» **TASK OBJECTIVE**
Take the data that sits below and write it out again exactly.

» **COLLECTED MATERIAL**
== Segment start ==

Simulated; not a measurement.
{"material": "amorphous Al₁O₁.₀₉N₀.₂₇ on InGaAs₂", "family": "amorphous insulators on silicon, germanium and other cubic channels", "design": {"channel": "InGaAs2", "host": "Al", "guest": null, "share": 0.4, "nitrogen": 0.2}, "what": "one periodic stack of amorphous Al₁O₁.₀₉N₀.₂₇ and InGaAs₂(001), with two interfaces", "formula": "Al75Ga24In24As40N23O90", "method": "A stack is periodic, with two abrupt interfaces on InGaAs₂(001), and has no native oxide, interlayer, hydrogen or fixed charge. Both of the channel's faces end in Ga and In. The insulator has just enough extra anions to take the electrons of the faces' cut bonds. The channel is an unstrained, ordered cell of eight atoms, and not a random alloy. The insulator was melted and quenched between the faces by the learned potential PET-MAD, with every mass set to 25 u, under restraints that keep the channel whole, its back bonds free of anions, the anions apart and the film unpolarised. Then r²SCAN relaxed it for up to about eight steps at one k-point, with the channel's inner planes held, and lined up the two sides by the potentials at their atoms. The insulator's edges are medians over 6 cells of the glass alone, which PET-MAD quenched and r²SCAN relaxed. They are from PBE0 with 1/ε∞ of exact exchange, in one snapshot of PET-MAD's zero-point and 300 K vibrations. The channel's edges are HSE06's at r²SCAN's lattice, with the valence edge raised as spin–orbit coupling raises r²SCAN's. The code is our DFT code, but for the channel's lattice and spin–orbit shift and the glass's ε∞, which are VASP's.", "check_against_measurements": {"summary": "This method failed its check, against internal photoemission from one group on 12 channels and photoemission from seven groups on silicon. Between channels, a change in the insulator's conduction edge over the channel's valence edge was 0.68 eV off (root mean square), where 0.5 was allowed and predicting no change gives 0.70. A change of insulator was 0.69 eV off for electrons, against 0.64, and 0.87 for holes, against 0.92. Without silica, both were about twice as far off as predicting no change. Against internal photoemission, the conduction edges of insulators other than silica lay 0.5 eV too low on silicon, on average, and 0.5 eV too high on germanium. Barriers for holes were 0.7 eV too high on average, and Al₂O₃'s and HfO₂'s on silicon 0.9 to 2.3 eV too high. Nine of the alloy channels weren't compared, SiGe among them. The channel's gap, which the barrier for electrons subtracts, is unchecked, as are the density, the permittivity and the bonds.", "properties": {}}, "caveats": ["The potential feels no long-range field, and it sets where the ions near the interface end up, and so the interface's dipole. Melting eight pairs again in r²SCAN moved their mean barriers 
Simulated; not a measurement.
{"title": "Ge₂H₆(g) + H* → GeH₃* + GeH₄(g), at a surface Si atom on H-covered Si(001)-2×1, with one P atom just under the site", "sort": "exchange with a surface group", "process": "epitaxy on Si from the vapour, or its doping, pretreatment or contamination", "equation": "Ge₂H₆(g) + H* → GeH₃* + GeH₄(g)", "surface": "H-covered Si(001)-2×1, with one P atom just under the site: rows of dimers, eight to a cell. Each dangling bond bears H. The site is a surface Si atom. In the equation, * marks a group on the surface.", "molecules": ["digermane"], "series": [{"series": "exchange with a surface group, as a guest atom changes (reaction: Ge₂H₆(g) + H* → GeH₃* + GeH₄(g); crystal: Si; face: (001)-2×1; cover of the other sites: H; at a surface Si atom)", "what_changes": "a guest atom", "here": "with one P atom just under the site"}, {"series": "exchange with a surface group, as the reaction changes (crystal: Si; face: (001)-2×1; cover of the other sites: H; a guest atom: with one P atom just under the site; at a surface Si atom)", "what_changes": "the reaction", "here": "Ge₂H₆(g) + H* → GeH₃* + GeH₄(g)"}], "method": {"slab": "The slab has 7 atomic layers, and was built at the bulk's r²SCAN+rVV10 lattice constants. Its lowest two layers are held, as is the underside's ending of H. The top's reconstruction and cover were chosen, and weren't tested against others. For this record DFT relaxed all but the 64 held atoms of the slab's 160 (Si₁₁₁PH₄₈), in a periodic cell of 15.37 by 15.37 Å at 90° (2.36 nm²) that is 27.5 Å high.", "dft": "Plane-wave PAW DFT in our DFT code, with a cutoff of 510 eV (around which the plane waves fade out), the single k-point (0.25, 0.25), Gaussian smearing of 0.02 eV and a dipole correction. Each gas is one molecule in a box, at the same cutoff. Structures were converged on r²SCAN+rVV10's own forces, to 0.03 eV/Å unless a doubt says otherwise, by our optimiser, in which a learned potential only chooses the next point. Each energy is then a single point with a search for lower electronic states, magnetic ones included. The values in HSE06-D3(BJ), rev-vdW-DF2 and RPBE are such single points on r²SCAN+rVV10's structures, and not those methods' own minima or saddles. RPBE has no dispersion term, so can put a state that dispersion binds, as it does a large adsorbed molecule, far too high.", "search": "Paths were searched with the potential PET-MAD (PET-MAD-S 1.6, learned from r²SCAN without spin), with D3(BJ) added. From 2 choices of reacting atoms it relaxed 112 poses with the bonds half made, tried to climb from 17 of them to saddles, and drove the bonds from 10 other starts, and found 5 paths, repeats included. The choices were of these sorts: the two bonds swap partners; the molecule's Ge atom gives one of its own H atoms to the leaving group, and takes the surface's. 3 of the lowest paths were then tried in DFT. The record gives one that runs downhill from the gas if there is one, and otherwise the lowest, preferring those without side reactions. Each saddle has a negative curvature in DFT, and was followed down on both sides. A lower path, or another reaction altogether, may exist. Any barrier between the gas and the path's start wasn't searched for in DFT.", "zero_point_terms": "They are harmonic, from the vibrations of 14 atoms at and around the reacting bonds, with all the others held.", "warnings": "The optimiser's points go through the program's interface for dynamics, which can warn of a trajectory's energy whenever the search jumps to an unrelated structure. A real change of electronic state at a given structure shows against its single point, and is then listed as a doubt."}, "known_errors": ["This sort of step hasn't been checked against measurements. Where 19 of our saddles' energies from the gas were set against experiments, mostly for small molecules on silicon and metals, r²SCAN+rVV10 was off by 0.38 eV on average (76% of their mean size), and too low in 18. On the same structures the error was 0.30 eV (59%) in rev-vdW-DF2, 0.28 eV (56%) in RPBE.", "In 94 random steps of this kind, a second search with two to four times the tries found a path more than 0.1 eV lower, or one with no barrier, in 6, where barriers averaged 1.0 eV. Six slower ones hadn't ended, and neither search can find a mechanism that wasn't among its routes.", "On our structures, mostly of non-metals, VASP's single points repeated 133 of r²SCAN+rVV10's barriers to 0.008 eV on average (1% of their mean size), and 159 reaction energies to 0.012 eV (1%). A finer k-mesh moved such values by under 0.01 eV on average (under 1%), and by 0.17 eV at most.", "Energies are electronic ones, extrapolated to no smearing, with no zero-point, thermal or entropy terms and no spin–orbit coupling. They hold for this slab and coverage, and the slab's size wasn't varied for this case."], "doubts": ["Some of these results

== Segment end ==

» **PROBLEM SOLUTION**
Simulated; not a measurement.
{"material": "amorphous Al₁O₁.₀₉N₀.₂₇ on InGaAs₂", "family": "amorphous insulators on silicon, germanium and other cubic channels", "design": {"channel": "InGaAs2", "host": "Al", "guest": null, "share": 0.4, "nitrogen": 0.2}, "what": "one periodic stack of amorphous Al₁O₁.₀₉N₀.₂₇ and InGaAs₂(001), with two interfaces", "formula": "Al75Ga24In24As40N23O90", "method": "A stack is periodic, with two abrupt interfaces on InGaAs₂(001), and has no native oxide, interlayer, hydrogen or fixed charge. Both of the channel's faces end in Ga and In. The insulator has just enough extra anions to take the electrons of the faces' cut bonds. The channel is an unstrained, ordered cell of eight atoms, and not a random alloy. The insulator was melted and quenched between the faces by the learned potential PET-MAD, with every mass set to 25 u, under restraints that keep the channel whole, its back bonds free of anions, the anions apart and the film unpolarised. Then r²SCAN relaxed it for up to about eight steps at one k-point, with the channel's inner planes held, and lined up the two sides by the potentials at their atoms. The insulator's edges are medians over 6 cells of the glass alone, which PET-MAD quenched and r²SCAN relaxed. They are from PBE0 with 1/ε∞ of exact exchange, in one snapshot of PET-MAD's zero-point and 300 K vibrations. The channel's edges are HSE06's at r²SCAN's lattice, with the valence edge raised as spin–orbit coupling raises r²SCAN's. The code is our DFT code, but for the channel's lattice and spin–orbit shift and the glass's ε∞, which are VASP's.", "check_against_measurements": {"summary": "This method failed its check, against internal photoemission from one group on 12 channels and photoemission from seven groups on silicon. Between channels, a change in the insulator's conduction edge over the channel's valence edge was 0.68 eV off (root mean square), where 0.5 was allowed and predicting no change gives 0.70. A change of insulator was 0.69 eV off for electrons, against 0.64, and 0.87 for holes, against 0.92. Without silica, both were about twice as far off as predicting no change. Against internal photoemission, the conduction edges of insulators other than silica lay 0.5 eV too low on silicon, on average, and 0.5 eV too high on germanium. Barriers for holes were 0.7 eV too high on average, and Al₂O₃'s and HfO₂'s on silicon 0.9 to 2.3 eV too high. Nine of the alloy channels weren't compared, SiGe among them. The channel's gap, which the barrier for electrons subtracts, is unchecked, as are the density, the permittivity and the bonds.", "properties": {}}, "caveats": ["The potential feels no long-range field, and it sets where the ions near the interface end up, and so the interface's dipole. Melting eight pairs again in r²SCAN moved their mean barriers 
Simulated; not a measurement.
{"title": "Ge₂H₆(g) + H* → GeH₃* + GeH₄(g), at a surface Si atom on H-covered Si(001)-2×1, with one P atom just under the site", "sort": "exchange with a surface group", "process": "epitaxy on Si from the vapour, or its doping, pretreatment or contamination", "equation": "Ge₂H₆(g) + H* → GeH₃* + GeH₄(g)", "surface": "H-covered Si(001)-2×1, with one P atom just under the site: rows of dimers, eight to a cell. Each dangling bond bears H. The site is a surface Si atom. In the equation, * marks a group on the surface.", "molecules": ["digermane"], "series": [{"series": "exchange with a surface group, as a guest atom changes (reaction: Ge₂H₆(g) + H* → GeH₃* + GeH₄(g); crystal: Si; face: (001)-2×1; cover of the other sites: H; at a surface Si atom)", "what_changes": "a guest atom", "here": "with one P atom just under the site"}, {"series": "exchange with a surface group, as the reaction changes (crystal: Si; face: (001)-2×1; cover of the other sites: H; a guest atom: with one P atom just under the site; at a surface Si atom)", "what_changes": "the reaction", "here": "Ge₂H₆(g) + H* → GeH₃* + GeH₄(g)"}], "method": {"slab": "The slab has 7 atomic layers, and was built at the bulk's r²SCAN+rVV10 lattice constants. Its lowest two layers are held, as is the underside's ending of H. The top's reconstruction and cover were chosen, and weren't tested against others. For this record DFT relaxed all but the 64 held atoms of the slab's 160 (Si₁₁₁PH₄₈), in a periodic cell of 15.37 by 15.37 Å at 90° (2.36 nm²) that is 27.5 Å high.", "dft": "Plane-wave PAW DFT in our DFT code, with a cutoff of 510 eV (around which the plane waves fade out), the single k-point (0.25, 0.25), Gaussian smearing of 0.02 eV and a dipole correction. Each gas is one molecule in a box, at the same cutoff. Structures were converged on r²SCAN+rVV10's own forces, to 0.03 eV/Å unless a doubt says otherwise, by our optimiser, in which a learned potential only chooses the next point. Each energy is then a single point with a search for lower electronic states, magnetic ones included. The values in HSE06-D3(BJ), rev-vdW-DF2 and RPBE are such single points on r²SCAN+rVV10's structures, and not those methods' own minima or saddles. RPBE has no dispersion term, so can put a state that dispersion binds, as it does a large adsorbed molecule, far too high.", "search": "Paths were searched with the potential PET-MAD (PET-MAD-S 1.6, learned from r²SCAN without spin), with D3(BJ) added. From 2 choices of reacting atoms it relaxed 112 poses with the bonds half made, tried to climb from 17 of them to saddles, and drove the bonds from 10 other starts, and found 5 paths, repeats included. The choices were of these sorts: the two bonds swap partners; the molecule's Ge atom gives one of its own H atoms to the leaving group, and takes the surface's. 3 of the lowest paths were then tried in DFT. The record gives one that runs downhill from the gas if there is one, and otherwise the lowest, preferring those without side reactions. Each saddle has a negative curvature in DFT, and was followed down on both sides. A lower path, or another reaction altogether, may exist. Any barrier between the gas and the path's start wasn't searched for in DFT.", "zero_point_terms": "They are harmonic, from the vibrations of 14 atoms at and around the reacting bonds, with all the others held.", "warnings": "The optimiser's points go through the program's interface for dynamics, which can warn of a trajectory's energy whenever the search jumps to an unrelated structure. A real change of electronic state at a given structure shows against its single point, and is then listed as a doubt."}, "known_errors": ["This sort of step hasn't been checked against measurements. Where 19 of our saddles' energies from the gas were set against experiments, mostly for small molecules on silicon and metals, r²SCAN+rVV10 was off by 0.38 eV on average (76% of their mean size), and too low in 18. On the same structures the error was 0.30 eV (59%) in rev-vdW-DF2, 0.28 eV (56%) in RPBE.", "In 94 random steps of this kind, a second search with two to four times the tries found a path more than 0.1 eV lower, or one with no barrier, in 6, where barriers averaged 1.0 eV. Six slower ones hadn't ended, and neither search can find a mechanism that wasn't among its routes.", "On our structures, mostly of non-metals, VASP's single points repeated 133 of r²SCAN+rVV10's barriers to 0.008 eV on average (1% of their mean size), and 159 reaction energies to 0.012 eV (1%). A finer k-mesh moved such values by under 0.01 eV on average (under 1%), and by 0.17 eV at most.", "Energies are electronic ones, extrapolated to no smearing, with no zero-point, thermal or entropy terms and no spin–orbit coupling. They hold for this slab and coverage, and the slab's size wasn't varied for this case."], "doubts": ["Some of these results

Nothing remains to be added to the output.